Movement Graffiti and Ministers Ian Borg and José Herrera held a confrontational meeting outside the Transport Ministry over the perceived lack of action with the fuel station policy.
Borg and Herrera both revealed that the policy would be tabled within the coming weeks and would satisfy many of the demands made by the activists. It was also revealed that the PA’s executive council shot down ERA’s review on the policy, which recommended to stop all fuel station applications in ODZ.
Herrera also said that the activists’ requests to cease all fuel station applications would be against the law.
“If I did what you are proposing I would be in court by tomorrow, ” Herrera said
Yesterday, the activists set up a self-described ‘siege’ outside the driveway of the Planning Authority in a protest at its petrol station policies.
The petrol station policy allows the relocation of current fuel stations to land outside development zones as well as the construction of entirely new fuel stations on ODZ land.

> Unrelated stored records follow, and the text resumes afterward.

Calculated properties

Compound, Space group, Case, Theory, Remark, Result, observed
Mn₅Ge, R32, -, DFT (PBEsol), not the ground state, calculated band gap 0.00 eV, -
β-O, -, -, optB88-vdW, -, maximum spin magnetic moment on a single atom 1.000 μB, -
Sc₂AsTe, R3̄m, under uniaxial strain of +2% in the [112̄0] direction, BEEF-vdW, -, electronic DOS in a window of about ±0.2 eV centered on the Fermi energy 0.529 states/eV per atom; ⟨v_F⟩ 4.097 10⁵ m/s; energy relative to the unstrained structure 2.850 meV per atom; applied uniaxial stress (σ > 0 for tension) 1.930 GPa, -
ZnAs₂, Pa3̄, -, PET-OMat-S (machine-learned potential), -, E_form 0.12 eV per atom, ZnAs2 (P21/c): formation enthalpy = -10 kcal/mol (298 K)
infinite-layer SrCuO₂, -, external pressure of 8 GPa, HSE12s+SOC, -, electronic DOS in a window of about ±0.2 eV centered on the Fermi energy 0.137 states/eV per atom, -
Pt₂GeSi₂, P6₃/mmc, with the lattice vectors of Pt₂SnSi₂, DFT (PBEsol), -, electronic DOS in a window of about ±0.2 eV centered on the Fermi energy 0.382 states/eV per atom, -
Mo4Ir2PtAg, Pmm2, -, DFT (PBEsol), -, volume 14.8 Å3/atom, -
Rb₂Sc₂Bi₂Se, I4/mmm, -, r2SCAN meta-GGA, -, E_form -1.04 eV per atom, -
Ta₂AlWN₂, P2₁/m, -, SevenNet-0 (machine-learned potential), -, bulk modulus B 225 GPa, -
Cu₂SO₃, P2₁/c, "biaxial ε_∥ = -1.6%, (010) plane", r2SCAN meta-GGA, -, maximum first-shell bond length around sulfur 1.540 Å; ε_zz (z normal to the (010) plane) 1.489 %, -
Al₄B₃P₃As₄, R3m, under uniaxial strain of -0.75% in the [0001] direction, HSE06 hybrid DFT, -, calculated min. direct gap 1.314 eV, -
Ca₄Zn₂As₂BiSb, Cm, -, r2SCAN meta-GGA, -, m_e* 0.15 m_0, -
U₄Ir₄TlIn, P4/m, "biaxially strained by +2.25% in the (001) plane, cell otherwise fixed", DFT (PBEsol), -, mean distance to the closest neighbouring atom 2.852 Å; d_min(In–first shell) 3.013 Å; maximum first-shell bond length around indium 3.432 Å, -
ScCu₂Ni₂In, P4̄m2, -, DFT (PBEsol), -, E_form -0.35 eV per atom, -
CrPt5, Pm, +2.4% uniaxial strain along [010], DFT (PBEsol), -, net magnetization 0.00 μB/atom, -
Na₂SO₄-III, -, -, DFT-LDA, doubtful: it includes the strain energy of another functional's geometry, E_form -2.10 eV per atom, "formation enthalpy = -330.9 kcal/mol, or -2.0499 eV/atom (III, 298 K)"
NbMnCoPt, Pmmm, -, DFT (PBEsol), -, E_form -0.35 eV per atom, -
NaZnAsO₄, I4̄, -, SevenNet-0 (machine-learned potential), -, min. optical phonon freq. at Γ (imag. as negative) 117.6 cm^-1, -
SrRuO₃, P6₃mc, external pressure of 20 GPa, r2SCAN meta-GGA, -, electronic DOS in a window of about ±0.2 eV centered on the Fermi energy 0.666 states/eV per atom, -
ordered Hf₂TiSi₀.₅Ge₁.₅, Amm2, -, r2SCAN meta-GGA, -, electronic DOS in a window of about ±0.2 eV centered on the Fermi energy 0.724 states/eV per atom, -
MgSn₅Se₆, C2/m, -, HSE06 hybrid DFT, -, calculated band gap 0.50 eV, -
ordered Zr₀.₇₅Ti₀.₂₅CoGe, Pm, under uniaxial strain of +0.8% in the [100] direction, MS1, -, electronic DOS in a window of about ±0.4 eV centered on the Fermi energy 0.660 states/eV per atom, -
Sn₂TeS₆, P3̄1m, -, M08-HX, -, calculated band gap 3.37 eV, -
RbLiTiF₆, P312, -, vdW-DF-C09, -, calculated min. direct gap 5.079 eV, -
Sn₆Ge₅Si, P3m1, "biaxial ε_∥ = -1.6%, (0001) plane", r2SCAN meta-GGA, -, electronic DOS in a window of about ±0.4 eV centered on the Fermi energy 0.173 states/eV per atom; mean in-plane stress (negative in compression) -1.922 GPa, -
Au₄Sn₃Sb, I4/mmm, -, PET-OMat-S (machine-learned potential), -, volume 24.0 Å3/atom, -
Pd₅Cu₃, P6₃/mcm, -, DFT (PBEsol), -, E_form 0.06 eV per atom, -
ordered PbS₀.₂₅Se₀.₅Te₀.₂₅, Cccm, -, DFT (PBEsol), -, spectral reflectance at 589 nm 62.62 %; real part of the complex refractive index at 589 nm 6.124; real part of the complex refractive index at 193 nm 1.269; k (193 nm) 1.375, -
Zr₃In₂Ga, P4/mmm, under uniaxial strain of -0.75% in the [100] direction, HSE06 hybrid DFT, -, volume 20.7 Å3/atom, -
ordered AuBSTe₀.₅Se₀.₅, C2, -, SCAN+rVV10, -, volume 18.5 Å3/atom, -
orthorhombic CaVO₃, -, -, OFR2, -, electronic DOS in a window of about ±0.4 eV centered on the Fermi energy 0.403 states/eV per atom, -
Y₃PdNiCuIn₃, P6̄, -, HSE06 hybrid DFT, -, min. optical phonon freq. at Γ (imag. as negative) 84.80 cm^-1, -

DFT results

LaC3O6H3 (R3m) by DFT (r2SCAN) => density 3.283 g/cm³, mean distance to the nearest neighbour 1.281 Å, lattice constant a 10.73 Å, lattice constant c 4.171 Å, mean distance from the La site to its 9 nearest neighbours 2.583 Å
tetragonal ZnVSc<sub>2</sub>N (P4/mmm) by DFT (r2SCAN) => density 4.759 g/cm³, mean distance to the nearest neighbour 2.259 Å, lattice constant a 4.435 Å, lattice constant c 3.908 Å, mean distance from the V site to its 2 nearest neighbours 1.954 Å
orthorhombic NaYSSe (Cmmm) by hybrid DFT (HSE06) => density 3.867 g/cm³, mean distance to the nearest neighbour 2.735 Å, lattice constant a 9.192 Å, lattice constant b 10.43 Å, lattice constant c 3.996 Å, mean distance from the Na site to its 4 nearest neighbours 2.868 Å
HgIn2Te2Se2 (P2) by hybrid DFT (HSE06) => density 6.070 g/cm³, mean distance to the nearest neighbour 2.684 Å, lattice constant a 6.106 Å, lattice constant b 5.988 Å, lattice constant c 6.315 Å, β of the conventional cell 92.29 °
cubic BiLi<sub>12</sub>Sb<sub>3</sub> (Pm-3m) by DFT (PBEsol) => density 3.924 g/cm³, mean distance to the nearest neighbour 2.815 Å, lattice constant a 6.528 Å, mean distance from Sb to its 8 nearest neighbours 2.819 Å, mean distance from Bi to its 8 nearest neighbours 2.852 Å
rhombohedral Zr<sub>3</sub>ON (R-3) by DFT (r2SCAN) => density 6.992 g/cm³, mean distance to the nearest neighbour 2.251 Å, lattice constant a 5.641 Å, lattice constant c 15.70 Å, mean distance from the O site to its 6 nearest neighbours 2.307 Å
orthorhombic Y<sub>4</sub>AsTe<sub>3</sub> (Cmmm) by DFT (PBEsol) => density 6.221 g/cm³, mean distance to the nearest neighbour 2.914 Å, lattice constant a 8.585 Å, lattice constant b 12.03 Å, lattice constant c 4.205 Å, mean distance from the Y site to its 6 nearest neighbours 3.010 Å
rhombohedral SnBaSc<sub>2</sub>O<sub>6</sub> (R3) by DFT (r2SCAN) => density 5.479 g/cm³, mean distance to the nearest neighbour 2.113 Å, lattice constant a 5.587 Å, lattice constant c 14.87 Å, mean distance from the Ba site to its 6 nearest neighbours 2.742 Å
Rb5NaSOTe (P4mm) by hybrid DFT (HSE06) => density 2.721 g/cm³, mean distance to the nearest neighbour 2.833 Å, lattice constant a 5.853 Å, lattice constant c 11.15 Å, mean distance from O to its nearest neighbour 2.146 Å, mean distance from S to its nearest neighbour 2.569 Å
rhombohedral Cd<sub>3</sub>BeTe<sub>3</sub>Se (R3m) by hybrid DFT (HSE06) => density 5.586 g/cm³, mean distance to the nearest neighbour 2.517 Å, lattice constant a 8.825 Å, lattice constant c 10.69 Å, mean distance from Se to its nearest neighbour 2.279 Å, mean distance from Te to its nearest neighbour 2.489 Å
tetragonal Cd<sub>4</sub>CsP<sub>3</sub> (P4/mmm) by DFT (PBEsol) => density 5.574 g/cm³, mean distance to the nearest neighbour 2.770 Å, lattice constant a 4.384 Å, lattice constant c 10.47 Å, mean distance from the Cd site to its 9 nearest neighbours 2.950 Å
tetragonal SnCl<sub>4</sub> (I-42m) by HSE06+D3 => density 2.515 g/cm³, mean distance to the nearest neighbour 2.290 Å, lattice constant a 5.611 Å, lattice constant c 10.93 Å, mean distance from the Sn site to its 4 nearest neighbours 2.290 Å
tetragonal AgTa (P4/mmm) by DFT (r2SCAN) => density 13.88 g/cm³, mean distance to the nearest neighbour 2.825 Å, lattice constant a 2.825 Å, lattice constant c 4.331 Å, mean distance from the Ag site to its 12 nearest neighbours 2.906 Å
HRhTe2 (Pmn21) by r²SCAN+D3(BJ) => density 6.774 g/cm³, mean distance to the nearest neighbour 2.155 Å, lattice constant a 3.956 Å, lattice constant b 8.552 Å, lattice constant c 5.204 Å, mean distance from the Te site to its first shell of neighbours 2.467 Å
triclinic In<sub>3</sub>LuO<sub>4</sub>F<sub>4</sub> (P1) by DFT (r2SCAN) => density 7.121 g/cm³, mean distance to the nearest neighbour 2.152 Å, lattice constant a 5.256 Å, lattice constant b 5.387 Å, lattice constant c 5.482 Å, mean distance from In to its 7 nearest neighbours 2.229 Å
NaFeO6Br (P312) by hybrid DFT (HSE06) => density 4.034 g/cm³, mean distance to the nearest neighbour 1.853 Å, lattice constant a 4.804 Å, lattice constant c 5.247 Å, mean distance from the Br site to its 6 nearest neighbours 1.770 Å
orthorhombic Ge<sub>3</sub>Se<sub>4</sub> (Pbam) by DFT (PBEsol) => density 5.362 g/cm³, mean distance to the nearest neighbour 2.541 Å, lattice constant a 7.778 Å, lattice constant b 11.27 Å, lattice constant c 3.773 Å, mean distance from the Ge site to its first shell of neighbours 2.847 Å
tetragonal SnIn<sub>2</sub>S (I-42d) by DFT (r2SCAN) => density 5.085 g/cm³, mean distance to the nearest neighbour 2.694 Å, lattice constant a 6.233 Å, lattice constant c 12.79 Å, mean distance from the S site to its 4 nearest neighbours 2.665 Å
orthorhombic Pd<sub>2</sub>MgCaO<sub>6</sub> (Amm2) by hybrid DFT (HSE06) => density 5.905 g/cm³, mean distance to the nearest neighbour 2.017 Å, lattice constant a 7.196 Å, lattice constant b 3.023 Å, lattice constant c 9.650 Å, mean distance from the Mg site to its 8 nearest neighbours 2.305 Å
Pb2Zn2Se3Te (Cm) by DFT (r2SCAN) => density 6.515 g/cm³, mean distance to the nearest neighbour 2.593 Å, lattice constant a 15.53 Å, lattice constant b 4.175 Å, lattice constant c 7.235 Å, β of the conventional cell 98.76 °
PbBi2SnO6 (R3) by DFT (r2SCAN) => density 8.868 g/cm³, mean distance to the nearest neighbour 2.172 Å, lattice constant a 6.036 Å, lattice constant c 14.95 Å, mean distance from the Sn site to its 3 nearest neighbours 2.064 Å
monoclinic Ta<sub>4</sub>SrBaO<sub>12</sub> (P2/m) by hybrid DFT (HSE06) => density 7.726 g/cm³, mean distance to the nearest neighbour 2.001 Å, lattice constant a 5.954 Å, lattice constant b 3.893 Å, lattice constant c 10.58 Å, β of the conventional cell 90.66 °
cubic ScAgCsFrCl<sub>6</sub> (F-43m) by DFT (r2SCAN) => density 4.137 g/cm³, mean distance to the nearest neighbour 2.768 Å, lattice constant a 10.50 Å, mean distance from the Sc site to its 6 nearest neighbours 2.500 Å
Pb2Te5 (C2/m) by DFT (r2SCAN) => density 6.494 g/cm³, mean distance to the nearest neighbour 2.909 Å, lattice constant a 14.88 Å, lattice constant b 4.396 Å, lattice constant c 9.928 Å, β of the conventional cell 124.0 °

In January 2018, Environment Minister José Herrera said concerns about the policy’s environmental impact had prompted him to instruct the Environment Authority (ERA) to propose revisions to the PA.
Then in September, the PA confirmed that a specially-appointed team will finalise its review of the policy in the coming days, after which it will be sent to the PA’s Executive Council for its endorsement and then issued for a six weeks public consultation exercise.
While insisting that the policy did have positive aspects, Borg did concede with the activists that certain aspects had to changed, namely the square footage being dished out to fuel station applications on ODZ.
“Just because you have a maximum of 3,000 square metre limit, it does not mean that the PA should just give 3,000 square metre limit,” he said.
“However, there are still 25 fuel stations which need to be relocated outside of town centres, ” he continued.
Borg initially requested for the meeting to be held inside the ministry, however, the activists insisted that every person involved with the protest should be present.
“I don’t even think that the initial policy was done in good faith,” Andre Callus said, adding that he did actually agreed with moving fuel stations outside of town centres. “The consultation period made no reference to the building of fuel stations of ODZ land, instead you went and did behind people’s back.”
The activists said that Maltese society would ultimately judge the Cabinet ministers for their actions or lack thereof, as they shouted chants of “bureaucracy when it suits you”.
Borg disagreed with the analysis, insisting that his Cabinet colleagues and himself were the ones who sought to change the policy.